This raises the question: Why is the issuance of credit controlled by private banks and not the government?
In 1921, the great inventor Thomas Edison put it more succinctly:
“If our nation can issue a dollar bond, it can issue a dollar bill. The element that makes the bond good makes the bill good … both are promises to pay; but one promise fattens the usurer, and the other helps the people.”
Abraham Lincoln realized this during the civil war, when bankers would only fund the war at interest rates of 24 to 36 percent. Since this would obviously bankrupt the North, he bypassed the private banking system altogether and authorized the printing of fully legal treasury notes (which is where the expression “Greenbacks” comes from). This money was not backed by reserves or gold, but by “the full faith and credit of the United States”. This interest-free money helped win the war and turn America into an economic power – the steel industry, the railroad system, and even free higher education was established under this innovative money system. Unfortunately, it was short-lived. After Lincoln was assassinated, the bankers resumed their place as the dominant money power.

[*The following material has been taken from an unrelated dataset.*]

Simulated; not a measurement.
{"formula": "Ni2RhAu", "space_group": "P4/mmm", "property": "electric field gradients and quadrupole couplings", "method": {"name": "r²SCAN", "program": "our DFT code", "known_error": "In our tests on 74 crystals, none a known magnet or with a U, 83 quadrupole couplings lay typically 10% from the measured ones, but small ones can be far off, and in four salts with nearly degenerate d orbitals Fe's Mössbauer splittings were mostly 1.6 to 3 times too large."}, "notes": ["The gradients are for atoms at rest. Vzz is the tensor's principal value of largest size. A coupling is the size of eQVzz/h, for the isotope's tabulated quadrupole moment Q (Stone, IAEA, INDC(NDS)-0833, 2021). The gradients are calculated with harder PAW data than usual, which can change the gradients at elements other than Au by about a tenth.", "Spin–orbit coupling is left out, which can move the gradients at and beside Au. In our tests it moved some heavy elements' by next to nothing, and Bi's in Bi₂Se₃ by over half.", "The gradient at Ni is less sure than the known error says. In our repeats of gradients over 0.3 × 10²¹ V/m² that passed our other checks, our DFT code's and VASP's sizes differed by over a quarter at 17 of 48 sites of Ni and 12 of 44 of Ir, against 4% of all others.", "The gradients are those of the magnetic state, whose order, uneven filling of the orbitals or slight distortion can give a site a gradient or an asymmetry that the structure's symmetry forbids. Where it makes a site's atoms differ, the largest is given. An NQR line leaves out the hyperfine field of that order, which would split it.", "The remaining notes are on the crystal's structure and ground state.", "The magnetic orders were compared without spin–orbit coupling, which is strong on Rh, and can change which is lowest.", "r²SCAN can give a metal moments that are too large, or that the real one lacks, and can choose the wrong order."], "caution": "Some of these results are doubtful; see the notes after them.", "structure": {"cell": {"a": 2.711, "c": 7.216}, "sites": [["Ni", "2g", 0, 0, 0.2349], ["Rh", "1c", 0.5, 0.5, 0], ["Au", "1d", 0.5, 0.5, 0.5]], "relaxed_in": "r²SCAN", "starting_structure": "a calculated one from the Alexandria database"}, "values": {"sites": {"Ni": {"Vzz_1e21_V_per_m2": -1.77, "asymmetry": 0.0, "isotope": "61Ni", "quadrupole_coupling_size_MHz": 6.92, "highest_NQR_line_MHz": 3.46}, "Rh": {"Vzz_1e21_V_per_m2": -0.43, "asymmetry": 0.0}}}, "ground_state": {"method": "r²SCAN", "program": "our DFT code", "energy_above_hull_meV_per_atom": 74, "magnetic_order": "ferromagnetic", "kind_of_order_is_decided_in_this_method": false}, "notes_on_the_results": {"notes": ["By Löwdin's projections, Au's d orbitals hold 9.71 electrons, and dxy + dx²−y² − (dxz + dyz)/2 − dz² is 0.00, with z along the axis of Vzz. These counts move charge from anions to cations, so they compare only between sites with like neighbours, and to about 0.03 electron. A positive imbalance makes Vzz more positive, but uneven p orbitals, which aren't counted, often outweigh it.", "At Ni and Rh, a coarser mesh of k-points may change the gradient by up to a quarter, or by 0.04 × 10²¹ V/m² where it is small.", "The remaining notes are on the crystal's structure and ground state.", "The magnetic order is undecided, since the lowest states are too close to rank with confidence."]}, "run_times": {"this_property": ["Our DFT code, r²SCAN single point with electric field gradients, 2 runs (4 atoms, spin-polarised, 800 eV cutoff): 62 s (7,056 k-points) and 2.6 min (18,502 k-points) on 16 vCPUs (AMD EPYC).", "Our DFT code, r²SCAN single point (4 atoms, 3,888 k-points, spin-polarised): 97 s on 4 vCPUs (AMD EPYC).", "Together these used 65 vCPU-minutes."]}}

These days, the distracted public unleashes their anger over their deteriorating quality of life against political parties. They blame the left for raising taxes. They blame the right for cutting back social programs. A divided public suits the bankers fine because it means nobody is questioning why they have a monopoly on the money supply. The fact is, under the weight of enormous public debts, politicians don’t have a choice but to raise taxes or slash programs.
Until we reorder the money system so that it benefits the entire public, and not just a private banking cartel, we’ll be hearing more of these tedious partisan debates for years to come.